With large scale breaches reaching a near-constant tempo, many questions have been raised about the viability of a safe and secure digital infrastructure.
But one thing which has by now become crystal clear is that we are living in an era where we no longer have the luxury of asking if we'll be hacked, but rather
when and how badly .
Over the past week, hordes of security experts, reporters, and financial analysts descended on Las Vegas to attend the annual Black Hat and Def Con conferences.
Yet, speakers used the thousands of hours of presentations to highlight the increasing security risks as we turn toward the third decade of the 20th century.
Ironically, it is an open secret among cyber security professionals that our digital security is far worse than people would like to imagine, while the security
talent gap only continues to widen. When one hacker demoed how he'd hacked into a Smart TV via a drone-mounted radio, hardly anyone present was surprised. After
all, Smart TVs have had known vulnerabilities for nearly half a decade now.
Again: It is no longer a question of if you'll be hacked, it is only a question of when and how badly. And so, the task of security teams cannot only be to
protect digital assets, but also to plan for their eventual compromise.
A couple weeks ago, I wrote about what to do once you've been hacked. But the truth is that the preparation must begin before you're attacked.
Sure, a Business Continuity Plan can go a long way in mitigating the breach and in some cases reversing the damage, but that's only possible if you already have
an effective BCP in place prior to the attack. An effective BCP doesn't just include key elements like your Disaster Recovery, Business Impact Analysis, and
Cyber Incident Response Plan, but is also regularly audited and kept up-to-date. In other words, unless the real threat of a successful breach is accepted and
taken seriously, your BCP will likely prove ineffective and, more often than not, discarded.
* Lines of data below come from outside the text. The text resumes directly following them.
Within PBEsol, a sheet of WMoS4 (-0.75% biaxial strain in its plane) is found to have an average nearest-neighbour interatomic distance of 2.390 Å, a thickness t measured between outermost atomic centres of 3.144 Å, a minimum distance from Mo to its nearest neighbors of 2.389 Å and a distance from molybdenum to the furthest atom in its first coordination sphere of 2.393 Å.

tetragonal sodium manganese indium telluride (NaMn2InTe4) (space group I-42m, no. 121) was studied in r2SCAN, where its calculated VBM–CBM gap equals 1.67 eV.

orthorhombic GaInAsSb (space group Pmm2, no. 25) (at the lattice parameters of InGaPSb) was studied in PBE (remark: without LO-TO splitting), where its highest phonon wavenumber at q = 0 (without LO–TO splitting) equals 229 cm^-1.

tetragonal Ga2InN2Sb (space group I-4m2, no. 119) was studied in PBEsol, where its E_f equals 0.06 eV/atom.

Sn3GeO8 (space group Pmmm) was studied in PW91 (remark: doubtful: it includes the strain energy of another functional's geometry), where its energy difference ΔE with respect to the Immm ordered configuration equals 18.25 meV per atom.

Within PBE, VNbS4 (space group I-4m2) is found to have a DOS within ~0.2 eV of EF of 0.497 states/eV per atom.

orthorhombic intermetallic FeCo2Pt (space group Pmm2, no. 25) (ε_[010] = +2.4%, uniaxial) was studied in AM05, where its net spin moment equals 1.57 μ_B/atom.

tetragonal intermetallic CaAg3 (space group I4/mmm, no. 139) was studied in r2SCAN, where its unit-cell edge length a equals 4.450 Å, its lattice constant c equals 8.235 Å, its calculated density equals 7.406 g/cm³ and its average nearest-neighbour interatomic distance equals 3.031 Å.

Experimentally, unstrained TiSrO3 (perovskite, Pm-3m) has a smallest direct gap of 3.75 eV (ellipsometry). Within LDA, cubic TiSrO3 (space group Pm-3m, no. 221) (uniaxial [111] strain of +2.4%, laterally clamped) is found to have a calculated minimum direct band gap of 2.035 eV.

Within PBE, tetragonal niobium tantalum carbide (NbTaC2) (space group P4/mmm, no. 123) is found to have a calculated density of 11.01 g/cm³, an average nearest-neighbour interatomic distance of 2.239 Å, a unit-cell edge length a of 3.167 Å, a lattice constant c of 4.478 Å and a mean Nb-site bond distance (CN = 6) of 2.239 Å.

monoclinic Bi3SbSeTe5 (space group Cm, no. 8) was studied in PET-OMat-S+D3(BJ) (machine-learned potential), where its lowest zone-centre optic mode frequency (negative when imaginary) equals 32.89 cm^-1.

Within PBEsol, tetragonal intermetallic Cr2Bi (space group I4/mmm, no. 139) (remark: doubtful) is found to have a DOS within ~0.2 eV of EF of 1.149 states/eV per atom and a Fermi-surface average of vF of 3.120 10⁵ m/s.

PBE+D3(BJ) predicts that a sheet of MgPb3I8 in P2/m (2 layers) has an average electron effective mass of 0.28 m_0.
DFT (PBEsol) gives Sr2TiSnO6 in Fm-3m (remark: doubtful) an average electron effective mass of 2.93 m_0.
r²SCAN+D4 predicts that a sheet of Cu2SO4 in Fddd (2 layers) has an average electron effective mass of 0.79 m_0.
GLLB-SC predicts that Cd4P6ICl in C2 has an average electron effective mass of 0.34 m_0.
optB88-vdW gives a sheet of WS2 in P63/mmc (1 layer) an average electron effective mass of 0.32 m_0.
DFT-LDA gives Cd₂Hg₃PbS₃Se₃ in P31m an average electron effective mass of 0.06 m_0.
DFT (PBEsol) gives InO₄ScZn in R3m an average electron effective mass of 0.26 m_0.
DFT-LDA gives SbAsI6 in R3 (remark: doubtful) an average electron effective mass of 0.45 m_0.
DFT-LDA predicts that a free-standing 2D crystal of MoSSe in Pm (layer number N = 1) (remark: doubtful) has an average electron effective mass of 0.60 m_0.
PBE+D3(BJ) predicts that a free-standing 2D crystal of IPZr in P3m1 (2 ML) has an average electron effective mass of 0.57 m_0.
rev-vdW-DF2 gives a sheet of MgGeSi2O6 in R3 (2 layers) (remark: doubtful) an average electron effective mass of 1.20 m_0.
r²SCAN+D3(BJ) gives a free-standing 2D crystal of SSeW in P3̄m1 (4 ML) an average electron effective mass of 0.56 m_0.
Simulation summary

Na₄Ag₂SbBi (space group Amm2, no. 38) by r2SCAN → average volume per atom 26.8 Å^3/atom
HfZrTiN₃ (space group P6̄m2, no. 187) by HSE06 → N(E) within ~0.4 eV of EF 0.210 states/eV per atom
Co₂Ge₃O₈ (space group C2/m, no. 12) by HISS → highest spin moment of any atom 2.679 μ_B
ordered PbSe₀.₇₅Te₀.₂₅(110) slab (space group P4/mmm, no. 123), slab thickness = 12.4 Å by r2SCAN → calculated smallest direct gap 1.136 eV
La₂Zn₂CdGa₂ (space group C2/m, no. 12) by BEEF-vdW (remark: doubtful: it includes the strain energy of another functional's geometry) → ΔHf -0.46 eV per atom
SrRuIrO6 (space group P312), neutral Kr interstitial, 27-atom cell, from the pure elements by HSE06 (remark: doubtful: it includes the strain energy of another functional's geometry) → E_form 4.90 eV
Sc₂HfIn (space group P4/mmm, no. 123) by PBEsol → Debye temperature derived from elastic moduli 301.1 K
CsMo₃S₃(0001) slab (space group P6₃/m, no. 176), slab thickness = 8.8 Å by LDA → electron affinity (EA) 3.97 eV
ordered Ba₀.₅Sr₀.₅MgBi₂ (space group I4mm, no. 107) by PBEsol → calculated VBM–CBM gap 0.00 eV
Ag4Sn (space group I4/m), (101) surface, 7.1 Å film by LDA → E_vac − EF 4.73 eV
NbIrCuAl(110) slab (space group F4̄3m, no. 216), slab thickness = 4.3 Å by HSE06 → E_vac − EF 4.58 eV
Y5P4S (space group I4/m), (100) surface, 8.8 Å film by HISS → calculated VBM–CBM gap 0.00 eV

Furthermore, as mentioned in my previous article, Silent Breach estimates that partnering with a reputable cyber security firm is the single most effective step
you can take to mitigate your digital security risks. In fact, Silent Breach even offers a Managed Response package to streamline and automate much of your
post-breach workflow. But once again, this only works if you have a partnership in place before the services are needed.
In short: anyone who tells you that they can provide you with complete security is either lying to you or living in a bygone era. Today, in 2019, cyber security
is at its best when it protects you today, and plans for tomorrow.
Now, when the inevitable occurs, will you be prepared?